__ABOUT THIS EXERCISE__
Your task is to write out the complete listing exactly as it is shown.

── DATA PROVIDED

formula & symmetry & system & theory & remark & result & observed \\
\hline
Mo3Se4Te2 & P3m1 & at 3 GPa & MN15 & - & computed direct gap E$_g$,dir 2.454 eV & - \\
Sc5Ga3N8 & C222 & - & DFT-PBEsol & - & computed direct gap E$_g$,dir 0.999 eV & - \\
monoclinic C$_{12}$H$_{12}$Te$_4$ & C2/m & external pressure of 4.5 GPa & rVV10 & doubtful: the gap is so narrow that the bands may be crossed or inverted & computed direct gap E$_g$,dir 0.216 eV & - \\
rhombohedral CdZn$_3$S$_2$Te$_2$ & R3m & - & hybrid DFT (HSE06) & - & computed direct gap E$_g$,dir 0.722 eV & - \\
hexagonal BiTlSeTe & P$\bar{6}$m2 & - & hybrid DFT (HSE06) & - & computed direct gap E$_g$,dir 1.030 eV; Voigt–Reuss–Hill shear modulus 17.57 GPa; aggregate Young's modulus Y (VRH) 45.13 GPa; C$_{11}$ 58.79 GPa; C$_{12}$ 25.18 GPa; C$_{13}$ 23.54 GPa & - \\
PbCdS2 & P3m1 & at 1 GPa & DFT (r2SCAN) & - & computed direct gap E$_g$,dir 2.126 eV & - \\
tetragonal LuAsO$_4$ & P4/nbm & - & hybrid DFT (HSE06) & - & computed direct gap E$_g$,dir 5.077 eV & - \\
Zn3Se2Te & I-4m2 & +2% uniaxial strain along [100] & DFT (r2SCAN) & - & computed direct gap E$_g$,dir 1.511 eV & - \\
Sr2CaSn3O9 & Pm & - & DFT (LDA) & - & computed direct gap E$_g$,dir 2.085 eV & - \\
C2H3AuClN & P21/m & at 0.5 GPa & M08-SO & - & computed direct gap E$_g$,dir 6.978 eV & - \\
TiS2 & C2/m & - & rev-vdW-DF2 & - & computed direct gap E$_g$,dir 0.403 eV & - \\
trigonal Pb$_2$CdBr$_6$ & P$\bar{3}$1m & - & HSEsol & - & computed direct gap E$_g$,dir 3.546 eV & - \\
monoclinic AlIn$_3$Br$_{12}$ & C2 & +2.4% biaxial strain parallel to (100) & HSE06+D3 & - & computed direct gap E$_g$,dir 3.818 eV; energy difference ΔE with respect to the unstrained lattice 6.360 meV per atom; direction-averaged in-plane stress σ$_{ip}$ (positive for tension) 1.202 GPa & - \\
monoclinic Cd$_3$Zn$_2$Se$_3$Te$_2$ & Cm & uniaxially strained by -2.25% along [100], zero transverse strain & GW (G₀W₀@PBEsol) & - & computed direct gap E$_g$,dir 1.271 eV & - \\
demicheleite-(I) (BiSI) & Pnma & - & PBE0@PBE & - & computed direct gap E$_g$,dir 3.187 eV & smallest direct gap = 1.63 eV (room-temperature photoluminescence peak) \\
tetragonal CaC$_2$ & I4/mmm & external pressure of 8 GPa & GW (G₀W₀@PBE) & - & computed direct gap E$_g$,dir 3.685 eV & - \\
rhombohedral Ag$_3$NO$_3$Se & R3c & uniaxial [1$\bar{1}$00] strain of +1.5% & DFT (r2SCAN) & - & computed direct gap E$_g$,dir 0.988 eV & - \\
rhombohedral Ga$_7$P$_4$As$_3$ & R3m & - & evGW0@PBEsol & - & computed direct gap E$_g$,dir 1.862 eV & - \\
trigonal ScInPbI$_6$ & P312 & - & hybrid DFT (HSE06) & - & computed direct gap E$_g$,dir 2.742 eV; directional harmonic mean hole mass ⟨1/m$_h$*⟩⁻¹ 1.207 mₑ & - \\
tetragonal AgCuIn$_2$Se$_4$ & I$\bar{4}$2m & - & HSEsol & - & computed direct gap E$_g$,dir 0.505 eV & AgCuIn2Se4 (alloy, I-42d): band gap = 1.09 eV (film, 300 K, optical transmission) \\
BaTiO3 & P3m1 & - & hybrid DFT (HSE06) & - & computed direct gap E$_g$,dir 3.414 eV & BaTiO3 (tetragonal, P4mm): smallest direct gap = 3.13 eV (single crystal, 298 K, from k^2 extrapolation, optical absorption edge) \\
SnSeO5 & C2/c & - & hybrid DFT (HSE06) & - & computed direct gap E$_g$,dir 3.655 eV & - \\
monoclinic B$_6$As$_5$Sb & Pm & -2% biaxial strain parallel to (100) & DFT (r2SCAN) & - & computed direct gap E$_g$,dir 1.211 eV & - \\
monoclinic Sc$_6$S$_2$Se$_2$Te$_5$ & C2/m & - & TM & - & computed direct gap E$_g$,dir 0.750 eV & - \\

────

__WRITTEN REPLY__
formula & symmetry & system & theory & remark & result & observed \\
\hline
Mo3Se4Te2 & P3m1 & at 3 GPa & MN15 & - & computed direct gap E$_g$,dir 2.454 eV & - \\
Sc5Ga3N8 & C222 & - & DFT-PBEsol & - & computed direct gap E$_g$,dir 0.999 eV & - \\
monoclinic C$_{12}$H$_{12}$Te$_4$ & C2/m & external pressure of 4.5 GPa & rVV10 & doubtful: the gap is so narrow that the bands may be crossed or inverted & computed direct gap E$_g$,dir 0.216 eV & - \\
rhombohedral CdZn$_3$S$_2$Te$_2$ & R3m & - & hybrid DFT (HSE06) & - & computed direct gap E$_g$,dir 0.722 eV & - \\
hexagonal BiTlSeTe & P$\bar{6}$m2 & - & hybrid DFT (HSE06) & - & computed direct gap E$_g$,dir 1.030 eV; Voigt–Reuss–Hill shear modulus 17.57 GPa; aggregate Young's modulus Y (VRH) 45.13 GPa; C$_{11}$ 58.79 GPa; C$_{12}$ 25.18 GPa; C$_{13}$ 23.54 GPa & - \\
PbCdS2 & P3m1 & at 1 GPa & DFT (r2SCAN) & - & computed direct gap E$_g$,dir 2.126 eV & - \\
tetragonal LuAsO$_4$ & P4/nbm & - & hybrid DFT (HSE06) & - & computed direct gap E$_g$,dir 5.077 eV & - \\
Zn3Se2Te & I-4m2 & +2% uniaxial strain along [100] & DFT (r2SCAN) & - & computed direct gap E$_g$,dir 1.511 eV & - \\
Sr2CaSn3O9 & Pm & - & DFT (LDA) & - & computed direct gap E$_g$,dir 2.085 eV & - \\
C2H3AuClN & P21/m & at 0.5 GPa & M08-SO & - & computed direct gap E$_g$,dir 6.978 eV & - \\
TiS2 & C2/m & - & rev-vdW-DF2 & - & computed direct gap E$_g$,dir 0.403 eV & - \\
trigonal Pb$_2$CdBr$_6$ & P$\bar{3}$1m & - & HSEsol & - & computed direct gap E$_g$,dir 3.546 eV & - \\
monoclinic AlIn$_3$Br$_{12}$ & C2 & +2.4% biaxial strain parallel to (100) & HSE06+D3 & - & computed direct gap E$_g$,dir 3.818 eV; energy difference ΔE with respect to the unstrained lattice 6.360 meV per atom; direction-averaged in-plane stress σ$_{ip}$ (positive for tension) 1.202 GPa & - \\
monoclinic Cd$_3$Zn$_2$Se$_3$Te$_2$ & Cm & uniaxially strained by -2.25% along [100], zero transverse strain & GW (G₀W₀@PBEsol) & - & computed direct gap E$_g$,dir 1.271 eV & - \\
demicheleite-(I) (BiSI) & Pnma & - & PBE0@PBE & - & computed direct gap E$_g$,dir 3.187 eV & smallest direct gap = 1.63 eV (room-temperature photoluminescence peak) \\
tetragonal CaC$_2$ & I4/mmm & external pressure of 8 GPa & GW (G₀W₀@PBE) & - & computed direct gap E$_g$,dir 3.685 eV & - \\
rhombohedral Ag$_3$NO$_3$Se & R3c & uniaxial [1$\bar{1}$00] strain of +1.5% & DFT (r2SCAN) & - & computed direct gap E$_g$,dir 0.988 eV & - \\
rhombohedral Ga$_7$P$_4$As$_3$ & R3m & - & evGW0@PBEsol & - & computed direct gap E$_g$,dir 1.862 eV & - \\
trigonal ScInPbI$_6$ & P312 & - & hybrid DFT (HSE06) & - & computed direct gap E$_g$,dir 2.742 eV; directional harmonic mean hole mass ⟨1/m$_h$*⟩⁻¹ 1.207 mₑ & - \\
tetragonal AgCuIn$_2$Se$_4$ & I$\bar{4}$2m & - & HSEsol & - & computed direct gap E$_g$,dir 0.505 eV & AgCuIn2Se4 (alloy, I-42d): band gap = 1.09 eV (film, 300 K, optical transmission) \\
BaTiO3 & P3m1 & - & hybrid DFT (HSE06) & - & computed direct gap E$_g$,dir 3.414 eV & BaTiO3 (tetragonal, P4mm): smallest direct gap = 3.13 eV (single crystal, 298 K, from k^2 extrapolation, optical absorption edge) \\
SnSeO5 & C2/c & - & hybrid DFT (HSE06) & - & computed direct gap E$_g$,dir 3.655 eV & - \\
monoclinic B$_6$As$_5$Sb & Pm & -2% biaxial strain parallel to (100) & DFT (r2SCAN) & - & computed direct gap E$_g$,dir 1.211 eV & - \\
monoclinic Sc$_6$S$_2$Se$_2$Te$_5$ & C2/m & - & TM & - & computed direct gap E$_g$,dir 0.750 eV & - \\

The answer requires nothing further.